→ **What you should do**
From the first line to the last, write out the data below exactly.

→ **Record excerpts**

ordered PbHf0.5Ti0.5O3 (P4/mmm, #123) | GGA-PBE | calculated band gap: 2.35 eV
NbW2 (Fmmm, #69) | MACE-MPA-0 (machine-learned potential) | volume: 16.7 Å³/atom
MnCr2O4 (I4_1md, #109), neutral chromium-on-manganese antisite defect, supercell size: 28 atoms, reference: pure elements | GGA-PBEsol (remark: doubtful) | formation energy: 0.74 eV
Hf2ZrS6, neutral Zr vacancy in a sheet, 36-atom cell | GGA-PBE | ionization potential: 6.36 eV
(001)-oriented rock salt MgS surface, thickness t = 10.4 Å | PW91 (remark: doubtful: it includes the strain energy of another functional's geometry) | surface energy: 0.39 J/m2
α-Li2O, lead substitutional on lithium, site fraction 1/16 | PET-OMat-S (machine-learned potential) | substitution energy: 6.49 eV
IrSi2 (Fm-3m), (111) surface, 16.4 Å film | PET-OMat-S (machine-learned potential) | surface energy: 0.97 J/m2
(110)-oriented ordered Hf0.5Zr0.5O2 surface (I4_1/a, #88), thickness t = 7.1 Å | GGA-PBEsol | ionization potential: 5.71 eV
B19 TiPd (Pmma), (001) surface, 9.8 Å film | GGA-PBE | work function: 3.91 eV
MgB2Si2 (P2_1/c, #14), neutral magnesium vacancy, supercell size: 30 atoms | GGA-PBE | density of states within about 0.4 eV of the Fermi level: 0.277 states/eV per atom
InSb3Te6 (Cm, #8) | DFT-LDA | formation energy: -0.16 eV/atom
(0001)-oriented trigonal Te surface (P3_221, #154), thickness t = 11.9 Å | GGA-PBEsol | mean distance to the nearest neighbour: 3.049 Å | distance between the film's outermost nuclei: 9.500 Å | shortest distance between two atoms: 3.047 Å
WSTe (R3m), sheet, 2 layers | vdW-DF (remark: doubtful) | electron affinity: 3.05 eV
Li2PNO2 (Cmc21), C substituting for N, 12.5% C | r²SCAN | lattice constant a: 8.999 Å | lattice constant b: 5.401 Å | lattice constant c: 4.748 Å | mean distance from the doped site to its 2 nearest neighbours: 1.723 Å | change in volume per atom: 1.147 %
ordered In0.5Ga0.5S (P6_3mc, #186), 2D slab, 1-layer | DFT-LDA | cleavage energy: 0.18 J/m2
ordered Al0.25In0.75N (P-43m, #215) | GGA-PBEsol | bulk modulus: 151 GPa
ordered Sc2.5In0.5YN4 (Pm, #6) | optB88-vdW (remark: doubtful: it includes the strain energy of another functional's geometry) | formation energy: -2.03 eV/atom
(110)-oriented Fe3Sn surface (Fm-3m, #225), thickness t = 6.3 Å | r²SCAN | work function: 4.52 eV
ordered CsYHgSe0.5S2.5 (Amm2, #38) | PBE0@PBE | calculated band gap: 3.48 eV
ordered InAs0.5P0.5 (P-4m2, #115) | r2SCANh | calculated band gap: 0.77 eV
ScSb3Se2Te4, neutral Sb vacancy (site 3 of 3) in a sheet, 20-atom cell, from the pure elements | PET-OMat-S (machine-learned potential) (remark: doubtful: the cell, or its vacuum, may be too small for this result) | formation energy: 1.20 eV
In3AlGaN2Sb3 (Cm), (010) surface, 4.0 Å film | GGA-PBE | electron affinity: 3.61 eV
ordered MoS1.5Se0.5 (P2_1/m, #11) | PBE+D3(BJ) | volume: 17.9 Å³/atom
PtSb2 (P-3m1), (11-20) surface, 7.9 Å film | PET-MAD-S 1.6 (machine-learned potential) | surface energy: 0.87 J/m2
(100)-oriented t-HfO2 surface, thickness t = 8.9 Å | AM05 | electron affinity: 1.56 eV [measured: HfO2 (phase not stated): electron affinity 2.5 eV]
ordered ZrSTe0.25Se0.75, 2D slab | HSE | calculated band gap: 0.98 eV
SbVS4 (P2/m), sheet, 1 layer | PBE+D3(BJ) (remark: doubtful) | cleavage energy: 0.44 J/m2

→ **Result of this exercise**
ordered PbHf0.5Ti0.5O3 (P4/mmm, #123) | GGA-PBE | calculated band gap: 2.35 eV
NbW2 (Fmmm, #69) | MACE-MPA-0 (machine-learned potential) | volume: 16.7 Å³/atom
MnCr2O4 (I4_1md, #109), neutral chromium-on-manganese antisite defect, supercell size: 28 atoms, reference: pure elements | GGA-PBEsol (remark: doubtful) | formation energy: 0.74 eV
Hf2ZrS6, neutral Zr vacancy in a sheet, 36-atom cell | GGA-PBE | ionization potential: 6.36 eV
(001)-oriented rock salt MgS surface, thickness t = 10.4 Å | PW91 (remark: doubtful: it includes the strain energy of another functional's geometry) | surface energy: 0.39 J/m2
α-Li2O, lead substitutional on lithium, site fraction 1/16 | PET-OMat-S (machine-learned potential) | substitution energy: 6.49 eV
IrSi2 (Fm-3m), (111) surface, 16.4 Å film | PET-OMat-S (machine-learned potential) | surface energy: 0.97 J/m2
(110)-oriented ordered Hf0.5Zr0.5O2 surface (I4_1/a, #88), thickness t = 7.1 Å | GGA-PBEsol | ionization potential: 5.71 eV
B19 TiPd (Pmma), (001) surface, 9.8 Å film | GGA-PBE | work function: 3.91 eV
MgB2Si2 (P2_1/c, #14), neutral magnesium vacancy, supercell size: 30 atoms | GGA-PBE | density of states within about 0.4 eV of the Fermi level: 0.277 states/eV per atom
InSb3Te6 (Cm, #8) | DFT-LDA | formation energy: -0.16 eV/atom
(0001)-oriented trigonal Te surface (P3_221, #154), thickness t = 11.9 Å | GGA-PBEsol | mean distance to the nearest neighbour: 3.049 Å | distance between the film's outermost nuclei: 9.500 Å | shortest distance between two atoms: 3.047 Å
WSTe (R3m), sheet, 2 layers | vdW-DF (remark: doubtful) | electron affinity: 3.05 eV
Li2PNO2 (Cmc21), C substituting for N, 12.5% C | r²SCAN | lattice constant a: 8.999 Å | lattice constant b: 5.401 Å | lattice constant c: 4.748 Å | mean distance from the doped site to its 2 nearest neighbours: 1.723 Å | change in volume per atom: 1.147 %
ordered In0.5Ga0.5S (P6_3mc, #186), 2D slab, 1-layer | DFT-LDA | cleavage energy: 0.18 J/m2
ordered Al0.25In0.75N (P-43m, #215) | GGA-PBEsol | bulk modulus: 151 GPa
ordered Sc2.5In0.5YN4 (Pm, #6) | optB88-vdW (remark: doubtful: it includes the strain energy of another functional's geometry) | formation energy: -2.03 eV/atom
(110)-oriented Fe3Sn surface (Fm-3m, #225), thickness t = 6.3 Å | r²SCAN | work function: 4.52 eV
ordered CsYHgSe0.5S2.5 (Amm2, #38) | PBE0@PBE | calculated band gap: 3.48 eV
ordered InAs0.5P0.5 (P-4m2, #115) | r2SCANh | calculated band gap: 0.77 eV
ScSb3Se2Te4, neutral Sb vacancy (site 3 of 3) in a sheet, 20-atom cell, from the pure elements | PET-OMat-S (machine-learned potential) (remark: doubtful: the cell, or its vacuum, may be too small for this result) | formation energy: 1.20 eV
In3AlGaN2Sb3 (Cm), (010) surface, 4.0 Å film | GGA-PBE | electron affinity: 3.61 eV
ordered MoS1.5Se0.5 (P2_1/m, #11) | PBE+D3(BJ) | volume: 17.9 Å³/atom
PtSb2 (P-3m1), (11-20) surface, 7.9 Å film | PET-MAD-S 1.6 (machine-learned potential) | surface energy: 0.87 J/m2
(100)-oriented t-HfO2 surface, thickness t = 8.9 Å | AM05 | electron affinity: 1.56 eV [measured: HfO2 (phase not stated): electron affinity 2.5 eV]
ordered ZrSTe0.25Se0.75, 2D slab | HSE | calculated band gap: 0.98 eV
SbVS4 (P2/m), sheet, 1 layer | PBE+D3(BJ) (remark: doubtful) | cleavage energy: 0.44 J/m2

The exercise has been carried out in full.